Open Badges

Nov 16, 2018

Worldwide, open badges are becoming a popular way for motivating and rewarding learners for acquired skills. These skills can be obtained in diverse contexts, e.g. through formal, non-formal and informal learning.

These digital credentials are trustworthy and thus useful for job applications and education admission. The underlying infrastructure guarantees provenance and immutability. Many examples of successful implementation already exist, like the “badging” of MOOCS by the UK Open University, or that of their complete in-company training by IBM.

What is a badge?

Since the age/era of the analog world, badges are a visual representation of an accomplishment, skill, quality or interest. From Sheriffs, Boy or Girl Scouts, to PADI diving instructors. More recently badges in digital form are used to set goals, motivate behaviours and represent achievements in many computer games. This concept was an important element within “the gamification of learning”. Open Badges take that concept of digital badges further. It is an open and non-commercial technical standard created by Mozilla, which allows for the creation of verifiable, portable digital badges.

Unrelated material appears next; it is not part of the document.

["Ge", 0.1112, 0.7523, 0.8009], ["Ge", 0.0513, 0.3308, 0.6949], ["O", 0.1476, 0.0267, 0.7323], ["Ge", 0.18, 0.1854, 0.9441], ["O", 0.0008, 0.8615, 0.9191], ["Ge", 0.0444, 0.9384, 0.7612], ["O", 0.2119, 0.847, 0.8943], ["O", 0.2316, 0.2848, 0.8176], ["Ge", 0.4836, 0.3844, 0.7345], ["O", 0.2009, 0.4773, 0.6812], ["O", 0.0032, 0.835, 0.6707], ["O", 0.7051, 0.0903, 0.8248], ["O", 0.5991, 0.4675, 0.6182], ["B", 0.4341, 0.427, 0.9499], ["O", 0.6038, 0.6203, 0.8117], ["O", 0.6182, 0.941, 0.9717], ["O", 0.9158, 0.2774, 0.9125], ["Ge", 0.5252, 0.9012, 0.9047], ["Ge", 0.1654, 0.8864, 0.9272], ["O", 0.5288, 0.172, 0.9693], ["B", 0.2285, 0.3883, 0.8331], ["O", 0.6534, 0.4615, 0.868], ["O", 0.2625, 0.7408, 0.7975], ["O", 0.2412, 0.0914, 0.6733], ["O", 0.4372, 0.721, 0.9049], ["O", 0.0084, 0.5138, 0.6253], ["Ge", 0.465, 0.1302, 0.9349], ["O", 0.6825, 0.1601, 0.7258], ["O", 0.9437, 0.1536, 0.8219], ["Ge", 0.0835, 0.1199, 0.8212], ["O", 0.8041, 0.7456, 0.6238], ["Ge", 0.195, 0.1431, 0.7041], ["O", 0.5651, 0.2586, 0.9106], ["O", 0.5355, 0.961, 0.871], ["O", 0.7918, 0.8599, 0.9556], ["O", 0.992, 0.3548, 0.7271], ["Ge", 0.5242, 0.2934, 0.8763], ["B", 0.545, 0.8159, 0.7088], ["Ge", 0.934, 0.3442, 0.6369], ["O", 0.2859, 0.8722, 0.6842], ["O", 0.0924, 0.0309, 0.7926], ["O", 0.2012, 0.8745, 0.6284], ["O", 0.6051, 0.8252, 0.7737], ["B", 0.8511, 0.3307, 0.8965], ["O", 0.0976, 0.0732, 0.8562], ["B", 0.5686, 0.1778, 0.7228], ["O", 0.4588, 0.4018, 0.7701], ["Ge", 0.6406, 0.1228, 0.8552], ["O", 0.6688, 0.3983, 0.8091], ["O", 0.747, 0.3199, 0.6274], ["Ge", 0.3373, 0.5953, 0.9302], ["Ge", 0.3027, 0.674, 0.8271], ["O", 0.283, 0.0752, 0.929], ["O", 0.1872, 0.3672, 0.8609], ["O", 0.7631, 0.563, 0.7679], ["Ge", 0.1845, 0.9166, 0.6626], ["O", 0.9559, 0.4408, 0.9635], ["O", 0.3602, 0.3925, 0.6476], ["Ge", 0.7549, 0.9957, 0.9474], ["O", 0.3527, 0.2846, 0.9597], ["O", 0.8711, 0.1584, 0.9615], ["B", 0.8069, 0.0533, 0.8226], ["O", 0.845, 0.3373, 0.7745], ["O", 0.9389, 0.6748, 0.8672], ["Ge", 0.7319, 0.0176, 0.646], ["O", 0.0271, 0.0202, 0.6261], ["O", 0.7749, 0.9159, 0.8205], ["O", 0.2676, 0.5075, 0.8188], ["O", 0.4544, 0.969, 0.9286], ["O", 0.4467, 0.0766, 0.7106], ["O", 0.5176, 0.1767, 0.8509], ["O", 0.6239, 0.914, 0.6196], ["Ge", 0.1896, 0.2245, 0.877], ["O", 0.8086, 0.9399, 0.6648], ["O", 0.8577, 0.1641, 0.6242], ["O", 0.204, 0.6648, 0.8564]]}, "definitions": "The barrier for holes is the channel's valence edge less the insulator's, and that for electrons is the insulator's conduction edge less the channel's. By our own rule, the glass's valence edge passes over one filled level for every 20 anions, which in oxides usually puts it 0.2 to 0.7 eV under the highest, and with nitrogen can put it further. Its conduction edge passes over up to as many empty levels that are spread over fewer than ten atoms.", "run_times": ["r²SCAN and HSE06 on the channel's crystal (4 atoms): 11 s on 16 vCPUs (Intel Xeon).", "melt, quench and vibrations of the glass with PET-MAD, 6 runs (116 atoms): 2,607 to 2,742 s each on 4 vCPUs (AMD EPYC).", "r²SCAN relaxation of the glass in the DFT code, 6 runs (116 atoms): 144 to 982 s each on 16 vCPUs (AMD EPYC, Intel Xeon).", "levels of the glass in the DFT code, once with HSE06 and twice with dielectric-dependent PBE0, 6 runs (116 atoms): 396 to 903 s each on 16 vCPUs (AMD EPYC, Intel Xeon).", "melt and quench of the insulator on the channel with PET-MAD, 10 runs (293 atoms): 1,197 to 1,933 s each on 16 vCPUs (AMD EPYC).", "r²SCAN relaxation of the stack in the DFT code, 10 runs (383 atoms): 331 to 1,830 s each on 16 vCPUs (AMD EPYC, Intel Xeon)."]}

All the information (metadata) about skills and achievements, its recipient, the issuer, and any supporting evidence is irreversibly “baked” into a badge image file. Open Badges are shareable across the web, in online CVs or on social media.

Issuing Open Badges

Open Badge is free and open technical standard. Any institution, business or community may issue badges to its employees, learners or members based on what they can do or what they have learned.

For example, badges may be awarded for traditional achievements such as the completion of a course, the mastery of a particular language or for smaller achievements such as “being on time” or leaving helpful comments in an online learning environment. So the “size” of a badge may differ very much. Open Badges might be issued to recognise general (transversal) key competences, or to recognise specific job-oriented skills. Using existing competency standards, improves standardisation and thus recognisability of the badge.

Next to that it is important to describe what criteria for earning the badge are tested. That might be an old fashioned examination, but also expert or peer evaluation.

Issuing a badge is always connected with precise definition of the content for what it stands for and the way the criteria are evaluated. Together with the reputation of the issuing organisation, these are the foremost important factors to give value to a specific badge.

 

Managing and sharing Open Badges

Usually a badge is distributed by the issuer to the learner through email. The learner can opt to keep it there, but a better option is to upload it to an e-portfolio or a so-called “badge backpack” where it can be managed.  The system is based on an open standard, so earners can group badges from different issuers to show the complete story of their achievements. From the backpack, the learner can share them for employment or further education purposes.

 

“Consuming” Open Badges

Learners will share their on distinct moments (that can be plotted within the Compleap framework) during lifelong learning with “badge consumers” like guidance professionals, admission officers or HR-specialist when in training, starting education or during job application respectively.